A commission for uniting Latin American Protestants formed under a plan similar to one that failed in 1961. The first members will be church councils in Argentina, Brazil, Chile, Cuba, Puerto Rico, and Uruguay, and other organizations related to the World Council of Churches. Missionary News Service predicts that the union’s membership invitations to independent missions will split evangelicals, who now cooperate in numerous countries.

The Christian Council of Rhodesia, which includes Anglicans and several Protestant groups, has repudiated Rhodesia’s declaration of independence and vowed loyalty to Britain’s Queen.

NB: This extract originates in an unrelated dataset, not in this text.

Output of a DFT surrogate for real and hypothetical materials (not calculations).

We ran ML-r2SCAN with HSE06 band edges on Si (001) with a ZrCu$_{5}$ overlayer (remark: this method failed a lab check) and found that its electron barrier is 0.25 eV. We ran ML-r2SCAN with HSE06 band edges on GaN (10$\bar{1}$0) with a TiN overlayer (remark: this method failed a lab check) and found that its electron barrier is 0.68 eV. We ran ML-r2SCAN with HSE06 band edges on N-terminated diamond (111) with a BaSi$_{6}$ overlayer (remark: this method failed a lab check) and found that its electron barrier is 0.84 eV. When Si (001) with a GdB$_{6}$ overlayer is calculated with ML-r2SCAN with HSE06 band edges (remark: this method failed a lab check; 4f levels left out), the electron barrier is 0.35 eV. When V2AlC on β-Ga2O3(-201) is calculated with ML-r2SCAN with HSE06 band edges (remark: this method failed a lab check), the electron barrier is -0.27 eV. When Nb3Rh on AlN(000-1) is calculated with ML-r2SCAN with HSE06 band edges (remark: this method failed a lab check), the electron barrier is 2.12 eV. When AlGaN$_{2}$ (0001) with a Ti$_{3}$SiC$_{2}$ overlayer is calculated with ML-r2SCAN with HSE06 band edges (remark: this method failed a lab check), the electron barrier is 2.16 eV. We ran ML-r2SCAN with HSE06 band edges on HfZn2 on N-terminated diamond(001) (remark: this method failed a lab check) and found that its electron barrier is 3.41 eV. When Ni3B on N-terminated diamond(111) is calculated with ML-r2SCAN with HSE06 band edges (remark: this method failed a lab check), the electron barrier is 0.97 eV. We ran ML-r2SCAN with HSE06 band edges on TiAl2 on AlGaN2(0001) (remark: this method failed a lab check) and found that its electron barrier is 1.24 eV. We ran ML-r2SCAN with HSE06 band edges on Ta5As4 on CdZnTe2(001) (remark: this method failed a lab check) and found that its electron barrier is 0.76 eV. We ran ML-r2SCAN with HSE06 band edges on GaN (10$\bar{1}$0) with a RuO$_{2}$ overlayer (remark: this method failed a lab check) and found that its electron barrier is 1.52 eV. When BeTe (001) with a Nb$_{3}$Sn overlayer is calculated with ML-r2SCAN with HSE06 band edges (remark: this method failed a lab check), the electron barrier is 1.91 eV. We ran ML-r2SCAN with HSE06 band edges on c-BN (110) with a Ni$_{5}$Ga$_{3}$ overlayer (remark: this method failed a lab check) and found that its electron barrier is 2.82 eV. We ran ML-r2SCAN with HSE06 band edges on HfC on Si(111) (remark: this method failed a lab check) and found that its electron barrier is 0.35 eV. We ran ML-r2SCAN with HSE06 band edges on AlGaAs$_{2}$ (110) with a Sc$_{3}$In overlayer (remark: this method failed a lab check) and found that its electron barrier is 0.62 eV.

New Zealand’s Presbyterian Church has approved a statement of faith drawn up by five Protestant groups as a key ecumenical step.

The government of Barbados, a West Indies island, wants to stop paying salaries of Anglican church clergymen and continue using Anglican schools without payment. The church, which opposes the plan, would retain its official status.

In Cameroun, a military tribunal sentenced four men to death for the August murder of two Swiss missionaries. One defendant was Thaddee Nya Nana, a deputy in the National Assembly.

One of the South’s top private academies, Atlanta’s Westminster Schools, has eliminated race as a factor in admitting students. It is an independent Christian institution with Presbyterian roots.

Florida Southern College (Methodist) will get at least $7 million from the estate of the late Mrs. T. G. Buckner, a longtime trustee. It is believed to be the biggest single gift ever to a Florida college.

Governor Dan K. Moore of North Carolina praised that state’s Baptist Convention for condemning the Ku Klux Klan.

School officials in Port Leyden, New York, fearful of the Supreme Court ban on religious exercises, rejected a yearbook advertisement that quoted Psalm 23. It was placed by a contractor disgusted with ads for taverns in the annual.